(Beginning of EXTRACT PROVIDED)
JSON auto-object-instantiation and why it sucks February 11, 2015

JSON auto-object-instantiation is a term I made up to describe a particular feature in the ruby JSON library. The feature doesn’t really have a name, but I had to call it something for this blog post! I would hope that the name is self-explanatory for anybody familiar with the feature, but in case you’re not familiar (or if the name just sucks) …

What is it?

Parsing JSON text generally returns a hash-like object. This is more or less expected in every language, especially the origin and namesake of JSON – Javascript. However, the official JSON implementation for ruby included in the standard library includes documentation to define any arbitrary ruby class as a JSON type. Parsing JSON text with a defined “json_class” returns an instance of that ruby class.

For example, suppose you have a class A that has implemented this JSON type. Given an object of class A, it can be serialized to JSON text and then that JSON can be deserialized back into an object of class A.

To drive home how this works and it’s implications, here’s a very simple code illustration. First, I’ve written a class A that defines a JSON type. I’ve added to_s and inspect methods so that an object of class A will print out a specific string to identify itself as an object of class A and display its contents.

class A
  def initialize a, b
    @a = a
    @b = b
  end

  def to_json(*args)
    {'json_class' => self.class.name, 'a' => @a, 'b' => @b}.to_json(args)
  end

  def self.json_create(o)
    new(o['a'], o['b'])
  end

  def to_s
    "Hey, I'm an object! a=#{@a} b=#{@b}"
(End of EXTRACT PROVIDED)
#### TASK BRIEF
In the post on JSON auto-object-instantiation, what does parsing JSON text with a defined "json_class" return?
(Beginning of EXCERPTED RECORDS)
Computed values

r2SCAN+rVV10 predicts that C11H18N2Sn (P-1) has a field gradient Vzz (Sn) of 20.8 ×10²¹ V/m² and a field gradient's asymmetry (Sn) of 0.71.

r2SCAN+rVV10 gives HfTeSe (P21/m) a field gradient Vzz (Se) of 1.05 ×10²¹ V/m² and a field gradient's asymmetry (Se) of 0.23.

r2SCAN gives YCoC (P4_2/mmc) a field gradient Vzz (Y) of -4.45 ×10²¹ V/m², a field gradient's asymmetry (Y) of 0.07, a field gradient Vzz (Co) of -11.8 ×10²¹ V/m², a field gradient's asymmetry (Co) of 0.08, a quadrupole coupling size (Co) of 120 MHz and a highest NQR line (Co) of 25.7 MHz.

r2SCAN gives LaScRhSi2 (I-4m2) a field gradient Vzz (La) of 0.20 ×10²¹ V/m², a field gradient's asymmetry (La) of 0.00, a quadrupole coupling size (La) of 1.01 MHz, a highest NQR line (La) of 0.217 MHz, a field gradient Vzz (Sc) of 1.32 ×10²¹ V/m² and a field gradient's asymmetry (Sc) of 0.00.

r2SCAN gives Y2HfNi9 (R-3m) a field gradient Vzz (Y) of -1.43 ×10²¹ V/m², a field gradient's asymmetry (Y) of 0.00, a field gradient Vzz (Hf) of 20.0 ×10²¹ V/m², a field gradient's asymmetry (Hf) of 0.00, a quadrupole coupling size (Hf) of 1633 MHz and a highest NQR line (Hf) of 350 MHz.

r2SCAN predicts that MnZn2H5 (Imm2) has a field gradient Vzz (Mn) of 2.67 ×10²¹ V/m², a field gradient's asymmetry (Mn) of 0.55, a quadrupole coupling size (Mn) of 21.3 MHz, a highest NQR line (Mn) of 6.08 MHz, a field gradient Vzz (Zn) of -9.52 ×10²¹ V/m² and a field gradient's asymmetry (Zn) of 0.77.

r2SCAN+rVV10 predicts that ScTe2 (Immm) has a field gradient Vzz (Sc) of 1.45 ×10²¹ V/m², a field gradient's asymmetry (Sc) of 0.57, a quadrupole coupling size (Sc) of 7.70 MHz and a highest NQR line (Sc) of 1.59 MHz.

r2SCAN gives SrMgGaSn2 (I-4m2) a field gradient Vzz (Sn) of -18.4 ×10²¹ V/m² and a field gradient's asymmetry (Sn) of 0.40.

r2SCAN gives Sc8SiSe4S3 (R-3m) a field gradient Vzz (Si) of 0.06 ×10²¹ V/m², a field gradient's asymmetry (Si) of 0.00, a field gradient Vzz (S) of 0.65 ×10²¹ V/m², a field gradient's asymmetry (S) of 0.35, a quadrupole coupling size (S) of 1.09 MHz and a highest NQR line (S) of 0.555 MHz.

r2SCAN predicts that LaRuGeF (P4/nmm) has a field gradient Vzz (La) of -2.33 ×10²¹ V/m², a field gradient's asymmetry (La) of 0.00, a quadrupole coupling size (La) of 11.6 MHz, a highest NQR line (La) of 2.49 MHz, a field gradient Vzz (Ru) of 7.99 ×10²¹ V/m² and a field gradient's asymmetry (Ru) of 0.00.

r2SCAN predicts that BiIr4S8 (C2/m) has a field gradient Vzz (Bi) of -90.8 ×10²¹ V/m², a field gradient's asymmetry (Bi) of 0.18, a quadrupole coupling size (Bi) of 927 MHz and a highest NQR line (Bi) of 154 MHz.

r2SCAN predicts that Pr2Cr3Co14 (R-3m) has a field gradient Vzz (Cr) of 4.14 ×10²¹ V/m², a field gradient's asymmetry (Cr) of 0.94, a quadrupole coupling size (Cr) of 15.0 MHz and a highest NQR line (Cr) of 8.54 MHz.

r2SCAN+rVV10 gives C14H12CoF2O6 (P2_1/c) a field gradient Vzz (Co) of 10.5 ×10²¹ V/m², a field gradient's asymmetry (Co) of 0.72, a quadrupole coupling size (Co) of 107 MHz, a highest NQR line (Co) of 21.6 MHz, a field gradient Vzz (F) of 27.0 ×10²¹ V/m² and a field gradient's asymmetry (F) of 0.20.

r2SCAN predicts that LaAgAl (P-62m) has a field gradient Vzz (La) of 7.28 ×10²¹ V/m², a field gradient's asymmetry (La) of 0.54, a quadrupole coupling size (La) of 36.2 MHz, a highest NQR line (La) of 7.53 MHz, a field gradient Vzz (Al) of 0.77 ×10²¹ V/m² and a field gradient's asymmetry (Al) of 0.27.

r2SCAN predicts that YPt6In (P4/mmm) has a field gradient Vzz (Y) of -0.03 ×10²¹ V/m², a field gradient Vzz (In) of -0.72 ×10²¹ V/m², a field gradient's asymmetry (In) of 0.00, a quadrupole coupling size (In) of 13.5 MHz and a highest NQR line (In) of 2.24 MHz.

r2SCAN gives Cu4CrSe4 (I-42m) a field gradient Vzz (Cr) of -0.05 ×10²¹ V/m², a field gradient's asymmetry (Cr) of 0.00, a quadrupole coupling size (Cr) of 0.172 MHz, a highest NQR line (Cr) of 0.086 MHz, a field gradient Vzz (Se) of 4.53 ×10²¹ V/m² and a field gradient's asymmetry (Se) of 0.17.

r2SCAN predicts that Hf2Zr3Rh2 (C2/m) has a field gradient Vzz (Hf) of -6.54 ×10²¹ V/m², a field gradient's asymmetry (Hf) of 0.80, a quadrupole coupling size (Hf) of 533 MHz, a highest NQR line (Hf) of 106 MHz, a field gradient Vzz (Rh) of 10.2 ×10²¹ V/m² and a field gradient's asymmetry (Rh) of 0.33.

r2SCAN gives PbCrSeO6 (C2) a field gradient Vzz (Se) of 5.90 ×10²¹ V/m² and a field gradient's asymmetry (Se) of 0.15.

r2SCAN+U+rVV10 predicts that SrAg2MnBr8 (P2/m) has a field gradient Vzz (Mn) of 1.00 ×10²¹ V/m², a field gradient's asymmetry (Mn) of 1, a quadrupole coupling size (Mn) of 7.98 MHz and a highest NQR line (Mn) of 2.11 MHz.

r2SCAN+rVV10 predicts that AgSeO3 (P2_1/m) has a field gradient Vzz (Ag) of -3.77 ×10²¹ V/m², a field gradient's asymmetry (Ag) of 0.38, a field gradient Vzz (Se) of -20.1 ×10²¹ V/m² and a field gradient's asymmetry (Se) of 0.04.

r2SCAN+rVV10 predicts that C18H17NO4 (P2_1) has a field gradient Vzz (N) of -8.13 ×10²¹ V/m², a field gradient's asymmetry (N) of 0.08, a quadrupole coupling size (N) of 4.02 MHz and a highest NQR line (N) of 3.09 MHz.

r2SCAN predicts that Sc3RhZn3Ge2 (P-62m) has a field gradient Vzz (Sc) of 1.17 ×10²¹ V/m², a field gradient's asymmetry (Sc) of 0.09, a quadrupole coupling size (Sc) of 6.22 MHz, a highest NQR line (Sc) of 1.33 MHz, a field gradient Vzz (Rh) of 1.41 ×10²¹ V/m² and a field gradient's asymmetry (Rh) of 0.00.

r2SCAN gives ScRuIn (Cmcm) a field gradient Vzz (Sc) of 1.60 ×10²¹ V/m², a field gradient's asymmetry (Sc) of 0.32, a quadrupole coupling size (Sc) of 8.53 MHz, a highest NQR line (Sc) of 1.81 MHz, a field gradient Vzz (Ru) of 2.39 ×10²¹ V/m² and a field gradient's asymmetry (Ru) of 0.22.

r2SCAN gives MgGaF6 (Fm-3m) a field gradient Vzz (Mg) of 0.00 ×10²¹ V/m², a field gradient Vzz (Ga) of 0.00 ×10²¹ V/m², a field gradient Vzz (F) of 6.89 ×10²¹ V/m² and a field gradient's asymmetry (F) of 0.00.

r2SCAN gives PdCu3Au3 (R-3) a field gradient Vzz (Pd) of 0.81 ×10²¹ V/m², a field gradient's asymmetry (Pd) of 0.00, a quadrupole coupling size (Pd) of 13.0 MHz, a highest NQR line (Pd) of 3.89 MHz, a field gradient Vzz (Cu) of 1.46 ×10²¹ V/m² and a field gradient's asymmetry (Cu) of 0.68.

r2SCAN gives La2YSi2 (P4/mbm) a field gradient Vzz (La) of 11.2 ×10²¹ V/m², a field gradient's asymmetry (La) of 0.10, a quadrupole coupling size (La) of 55.9 MHz, a highest NQR line (La) of 12.0 MHz, a field gradient Vzz (Y) of 6.48 ×10²¹ V/m² and a field gradient's asymmetry (Y) of 0.00.

r2SCAN predicts that Mg3RhPd2 (P4/mmm) has a field gradient Vzz (Rh) of 2.37 ×10²¹ V/m², a field gradient's asymmetry (Rh) of 0.00, a field gradient Vzz (Pd) of -2.73 ×10²¹ V/m², a field gradient's asymmetry (Pd) of 0.00, a quadrupole coupling size (Pd) of 43.5 MHz and a highest NQR line (Pd) of 13.1 MHz.

r2SCAN+rVV10 predicts that KTl2TaS4 (Pmn21) has a field gradient Vzz (Ta) of 13.9 ×10²¹ V/m², a field gradient's asymmetry (Ta) of 0.19, a quadrupole coupling size (Ta) of 1066 MHz and a highest NQR line (Ta) of 228 MHz.

r2SCAN+rVV10 gives AuBi2As (R-3m) a field gradient Vzz (Bi) of -2.81 ×10²¹ V/m², a field gradient's asymmetry (Bi) of 0.00, a quadrupole coupling size (Bi) of 28.7 MHz, a highest NQR line (Bi) of 4.78 MHz, a field gradient Vzz (As) of 0.55 ×10²¹ V/m² and a field gradient's asymmetry (As) of 0.00.

r2SCAN gives NbWMn4 (F-43m) a field gradient Vzz (Mn) of 1.20 ×10²¹ V/m², a field gradient's asymmetry (Mn) of 0.38, a quadrupole coupling size (Mn) of 9.56 MHz and a highest NQR line (Mn) of 2.79 MHz.

r2SCAN gives CaYCo4Ge4 (P4/mmm) a field gradient Vzz (Co) of -3.05 ×10²¹ V/m², a field gradient's asymmetry (Co) of 0.06, a quadrupole coupling size (Co) of 31.0 MHz and a highest NQR line (Co) of 6.64 MHz.

r2SCAN predicts that AcSF (P4/nmm) has a field gradient Vzz (Ac) of 3.63 ×10²¹ V/m², a field gradient's asymmetry (Ac) of 0.00, a field gradient Vzz (S) of -2.01 ×10²¹ V/m², a field gradient's asymmetry (S) of 0.00, a quadrupole coupling size (S) of 3.38 MHz and a highest NQR line (S) of 1.69 MHz.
(End of EXCERPTED RECORDS)
#### SOLVED EXERCISE
An instance of that ruby class.